Abstract
Issues and controversies connected to problems of endogeneity plague many topics of interest in political science, perhaps none more so than in the field of economic voting where in recent years a lively debate has developed over the potential endogeneity of subjective economic evaluations to partisan preferences. Although a great deal of attention has focused on dealing with these problems at the analysis stage rather less attention has been paid to dealing with the problem at source – that is at the measurement stage. In this study we use a question order experiment to assess whether partisan priming influences subjective evaluations of the economy. If it does then endogeneity bias might be reduced by making questions easier for people to comprehend and answer and by taking steps to minimize the need for information shortcuts.
Acknowledgements
We are grateful to Bobby Duffy and the team at Ipsos MORI for their support with data collection.
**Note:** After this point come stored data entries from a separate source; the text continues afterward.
DFT results

When rubidium indium diselenide (R3̄m) is calculated with PET-OMAD-S (machine-learned potential) (remark: doubtful), the mean lattice thermal conductivity at 300 K is 1.296 W/(m K), the lattice thermal conductivity across the c axis at 300 K is 1.383 W/(m K), the lattice thermal conductivity along the c axis at 300 K is 1.121 W/(m K) and the mean lattice thermal conductivity at 300 K with a single isotope of each element is 1.300 W/(m K).
Experiment gives unstrained BAs (F-43m) a thermal conductivity of 1500 W/(m K) (295 K, nanosecond TDTR). Experiment gives unstrained BAs (zincblende, F-43m) a thermal conductivity of 1300 W/(m K) (single crystal, 298 K, nearly defect-free). When cubic BAs (F-43m) (-1.5% biaxial strain in the (001) plane) is calculated with GGA-PBEsol, the mean lattice thermal conductivity at 300 K is 1208 W/(m K), the lattice thermal conductivity across the c axis at 300 K is 1195 W/(m K), the lattice thermal conductivity along the c axis at 300 K is 1234 W/(m K) and the mean lattice thermal conductivity at 300 K with a single isotope of each element is 1377 W/(m K).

Computed values

1. Si28B24N54C8H10 model of amorphous SiBCN with 8 at.% hydrogen, one CH4 molecule: rev-vdW-DF2 on r²SCAN+rVV10 geometries (remark: not checked against measurements; the glass is a bond-switching model; for the intact gas, which may also react with the glass; in some cells counted from a lower form of the glass) ΔE_sol (free gas → lowest-energy site, negative if exothermic, median over 5 cells) -0.39 eV
2. borophosphosilicate glass (Si28B6P4O75, B:P:Si = 3:2:14), one HF molecule: rev-vdW-DF2 on r²SCAN+rVV10 geometries (remark: not checked against measurements; the glass is a bond-switching model; for the intact gas, which may also react with the glass) ΔE_sol (free gas → lowest-energy site, negative if exothermic, median over 5 cells) -0.58 eV
3. a-SiO2 after densification, one CO2 molecule: rev-vdW-DF2 on r²SCAN+rVV10 geometries (remark: not checked against measurements; the glass is a bond-switching model) ΔE_sol (free gas → lowest-energy site, negative if exothermic, median over 5 cells) -0.04 eV
4. hydrogenated amorphous silicon carbonitride (SiCN:H) with 39% H (modelled as Si36N22C28H54), one N2 molecule: rev-vdW-DF2 on r²SCAN+rVV10 geometries (remark: not checked against measurements; the glass is a bond-switching model) ΔE_sol (free gas → lowest-energy site, negative if exothermic, median over 5 cells) -0.24 eV
5. amorphous hydrogenated silicon carbonitride (a-SiCN:H) containing 21 at.% hydrogen (Si46N32C26H28 model), one Xe atom: rev-vdW-DF2 on r²SCAN+rVV10 geometries (remark: not checked against measurements; the glass is a bond-switching model; in some cells counted from a lower form of the glass) ΔE_sol (free gas → lowest-energy site, negative if exothermic, median over 5 cells) -0.15 eV
6. fluorinated silica glass (SiOF) at 7 at.% F (simulated as Si36F8O68), one H2O molecule: PBE0-D3(BJ) on r²SCAN+rVV10 geometries (remark: not checked against measurements; the glass is a bond-switching model) ΔE_sol (free gas → lowest-energy site, negative if exothermic, median over 5 cells) -0.43 eV
7. methylated silica glass (SiCOH) with equal numbers of methyl groups and Si atoms (simulation cell Si22C22O33H66), one He atom: r²SCAN+rVV10 (remark: not checked against measurements; the glass is a bond-switching model) ΔE_sol (free gas → lowest-energy site, negative if exothermic, median over 5 cells) -0.03 eV, median of the minimum-energy-site solution energies of 5 cells (ZPVE included, free gas as reference, negative means bound) -0.01 eV
8. Nb2O5 glass, one H2 molecule: rev-vdW-DF2 on r²SCAN+rVV10 geometries (remark: not checked against measurements; a learned potential made the glass) ΔE_sol (free gas → lowest-energy site, negative if exothermic, median over 5 cells) -0.10 eV
9. TiSi2O6 glass, one H2 molecule: r²SCAN on r²SCAN+rVV10 geometries (remark: not checked against measurements; a learned potential made the glass; in some cells counted from a lower form of the glass) ΔE_sol (free gas → lowest-energy site, negative if exothermic, median over 5 cells) -0.05 eV
10. amorphous Al2O3, one H2 molecule: r²SCAN+rVV10 (remark: not checked against measurements; a learned potential made the glass) ΔE_sol (free gas → lowest-energy site, negative if exothermic, median over 5 cells) 0.08 eV, median of the minimum-energy-site solution energies of 5 cells (ZPVE included, free gas as reference, negative means bound) 0.21 eV
11. amorphous Si4O5N2, one H2 molecule: r²SCAN+rVV10 (remark: not checked against measurements; a learned potential made the glass) ΔE_sol (free gas → lowest-energy site, negative if exothermic, median over 5 cells) -0.13 eV, median of the minimum-energy-site solution energies of 5 cells (ZPVE included, free gas as reference, negative means bound) -0.06 eV
12. Si40O40N18C10H14 model of amorphous SiOCN with 11 at.% hydrogen, one Ar atom: rev-vdW-DF2 on r²SCAN+rVV10 geometries (remark: not checked against measurements; the glass is a bond-switching model) ΔE_sol (free gas → lowest-energy site, negative if exothermic, median over 5 cells) -0.27 eV
13. a-SiC:H with 42 at.% H (modeled as Si40C44H60), one H2 molecule: rev-vdW-DF2 on r²SCAN+rVV10 geometries (remark: not checked against measurements; the glass is a bond-switching model) ΔE_sol (free gas → lowest-energy site, negative if exothermic, median over 5 cells) -0.11 eV
14. OSG (SiCOH) with two methyl groups per three Si atoms (modeled as Si27C18O45H54), one Cl2 molecule: rev-vdW-DF2 on r²SCAN+rVV10 geometries (remark: not checked against measurements; the glass is a bond-switching model; for the intact gas, which may also react with the glass) ΔE_sol (free gas → lowest-energy site, negative if exothermic, median over 5 cells) -0.41 eV
15. TiO2 glass, one Ar atom: r²SCAN+rVV10 (remark: not checked against measurements; a learned potential made the glass) ΔE_sol (free gas → lowest-energy site, negative if exothermic, median over 5 cells) 1.04 eV, median of the minimum-energy-site solution energies of 5 cells (ZPVE included, free gas as reference, negative means bound) 1.07 eV
16. HfAl2O5 glass, one H2O molecule: rev-vdW-DF2 on r²SCAN+rVV10 geometries (remark: not checked against measurements; a learned potential made the glass; for the intact gas, which may also react with the glass; in some cells counted from a lower form of the glass) ΔE_sol (free gas → lowest-energy site, negative if exothermic, median over 5 cells) -0.31 eV
17. organosilicate glass (SiCOH) with CH3/Si = 1/3 (Si30C10O55H30 model), one Xe atom: r²SCAN on r²SCAN+rVV10 geometries (remark: not checked against measurements; the glass is a bond-switching model) ΔE_sol (free gas → lowest-energy site, negative if exothermic, median over 5 cells) 0.03 eV
18. a-SiO2 with OH:Si = 1:6 (Si36O75H6 cell), one Xe atom: PBE0-D3(BJ) on r²SCAN+rVV10 geometries (remark: not checked against measurements; the glass is a bond-switching model) ΔE_sol (free gas → lowest-energy site, negative if exothermic, median over 5 cells) -0.32 eV
19. amorphous Al2SiO5, one Ar atom: r²SCAN on r²SCAN+rVV10 geometries (remark: not checked against measurements; a learned potential made the glass; in some cells counted from a lower form of the glass) ΔE_sol (free gas → lowest-energy site, negative if exothermic, median over 5 cells) 0.54 eV
20. Si40O70 model of amorphous SiOₓ with x = 1.75, one Ar atom: rev-vdW-DF2 on r²SCAN+rVV10 geometries (remark: not checked against measurements; the glass is a bond-switching model) ΔE_sol (free gas → lowest-energy site, negative if exothermic, median over 5 cells) -0.25 eV
21. Si2N2O glass, one triplet O2 molecule: PBE0-D3(BJ) on r²SCAN+rVV10 geometries (remark: not checked against measurements; a learned potential made the glass; the search can miss sites where the gas takes an electron or reacts) ΔE_sol (free gas → lowest-energy site, negative if exothermic, median over 5 cells) 0.14 eV
22. Ta2O5 glass, one H2 molecule: r²SCAN+rVV10 (remark: not checked against measurements; a learned potential made the glass) ΔE_sol (free gas → lowest-energy site, negative if exothermic, median over 5 cells) -0.10 eV, median of the minimum-energy-site solution energies of 5 cells (ZPVE included, free gas as reference, negative means bound) -0.01 eV
23. threefold-coordinated (sp²) amorphous BN, one Xe atom: rev-vdW-DF2 on r²SCAN+rVV10 geometries (remark: not checked against measurements; the glass is a bond-switching model) ΔE_sol (free gas → lowest-energy site, negative if exothermic, median over 5 cells) -0.12 eV
24. organosilicate glass (SiCOH) with 25% of the bridging O atoms replaced by CH2 (Si32C16O48H32 supercell), one He atom: r²SCAN+rVV10 (remark: not checked against measurements; the glass is a bond-switching model) ΔE_sol (free gas → lowest-energy site, negative if exothermic, median over 5 cells) -0.03 eV, median of the minimum-energy-site solution energies of 5 cells (ZPVE included, free gas as reference, negative means bound) -0.02 eV
25. hydrogenated amorphous carbon (a-C:H, 36 at.% H, C96H54 cell), one NH3 molecule: r²SCAN on r²SCAN+rVV10 geometries (remark: not checked against measurements; the glass is a bond-switching model; for the intact gas, which may also react with the glass) ΔE_sol (free gas → lowest-energy site, negative if exothermic, median over 5 cells) -0.22 eV
26. phosphosilicate glass with one P to eight Si (modelled as Si32P4O74), one HCl molecule: rev-vdW-DF2 on r²SCAN+rVV10 geometries (remark: not checked against measurements; the glass is a bond-switching model; for the intact gas, which may also react with the glass) ΔE_sol (free gas → lowest-energy site, negative if exothermic, median over 5 cells) -0.43 eV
Computed values

| Formula | System | Method | Remark | Φ at 14.8 adsorbates per nm² [eV] | Mean Bader charge per adsorbate at 14.8 per nm² [e] |
|---|---|---|---|---|---|
| platinum (111) substrate carrying an adsorbed layer of atomic phosphorus | simulation cell of 1.29 nm² in the surface plane | rev-vdW-DF2 | the surface itself rearranges; may be far too high, as forms that rebuild the surface were set aside | 4.71 | 0.16 |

DFT results

Calculations on the Se + I system (two neutral atoms in free space) (state: lowest found, ratio: interaction energy / unscreened nuclear repulsion energy) with scalar-relativistic r2SCAN (remark: not checked against measurements) yield a screening function at an interatomic distance of 1.3 Å of 0.00324, a screening function at an interatomic distance of 1.4 Å of 0.00233, a screening function at an interatomic distance of 1.5 Å of 0.00163, a screening function at an interatomic distance of 1.6 Å of 0.00109, a screening function at an interatomic distance of 1.8 Å of 0.000397 and a screening function at an interatomic distance of 2 Å of 2.77e-05.
With LAK on r2SCAN geometries, we obtain for an In atom (neighbours O at 2.06, 2.08 and 2.08 Å; nearest metal Zn at 3.07 Å; 1.89 Å from the defect) with the most spin in its sphere at an O vacancy holding one H (charge 0; as H on metal; the missing O was bonded to 2 In and 2 Zn; nearest metals In at 1.9 Å, In at 2.2 Å, Zn at 2.3 Å, Zn at 2.5 Å and In at 3.5 Å) in amorphous oxide with a metal composition of In:Ga:Zn = 1:1:4 (remark: a learned potential made the glass; it may ionize in a larger cell; this form is never the stable one in HSE06) a s-channel spin population in the atom's projector augmented-wave sphere of 0.081 electrons, a p component of the local spin magnetization in the PAW sphere of 0.077 electrons and an on-site d spin population (PAW sphere) of 0.008 electrons.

Computed values

With Boltzmann equation in r2SCAN+rVV10, we obtain for CuNiSbS3 (P212121) a coherence fraction κC/(κP + κC) at 300 K from r2SCAN BTE calculations of 5.41 %, a highest-to-lowest directional ratio of lattice thermal conductivity κl at 300 K obtained by solving the BTE with r2SCAN force constants of 1.68, a κ_lat along the lowest-conductivity axis (T = 300 K, BTE, r²SCAN) of 2.22 W m-1 K-1, a mean fractional phonon linewidth at T = 300 K from r²SCAN Boltzmann transport calculations of 1.71 % and an orientation-averaged phonon thermal conductivity at 300 K from r²SCAN Boltzmann transport calculations of 2.73 W m-1 K-1.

We also thank Michael Lewis-Beck for constructive comments on earlier drafts. A preliminary version of this article was presented at the EPOP annual conference at the University of Edinburgh from 12 to 14 September 2014. We thank participants for their helpful comments and feedback.
Disclosure Statement
No potential conflict of interest was reported by the authors.
Notes
1. In order to have confidence in the internal validity of our experiment, it is important that the questions that precede our experiment are not politically sensitive, and so do not act as an inadvertent prime. The only questions that came before our experiment were the standard module on demographics (excluding income and ethnicity which are asked at the very end of the interview) and a module on the subject of stamp collecting. There is thus little risk that our experiment is contaminated by the questions that come before it.
2. As the dependent variable is a 5-point scale, we have replicated these regression analyses with ordered probit models, with almost identical results.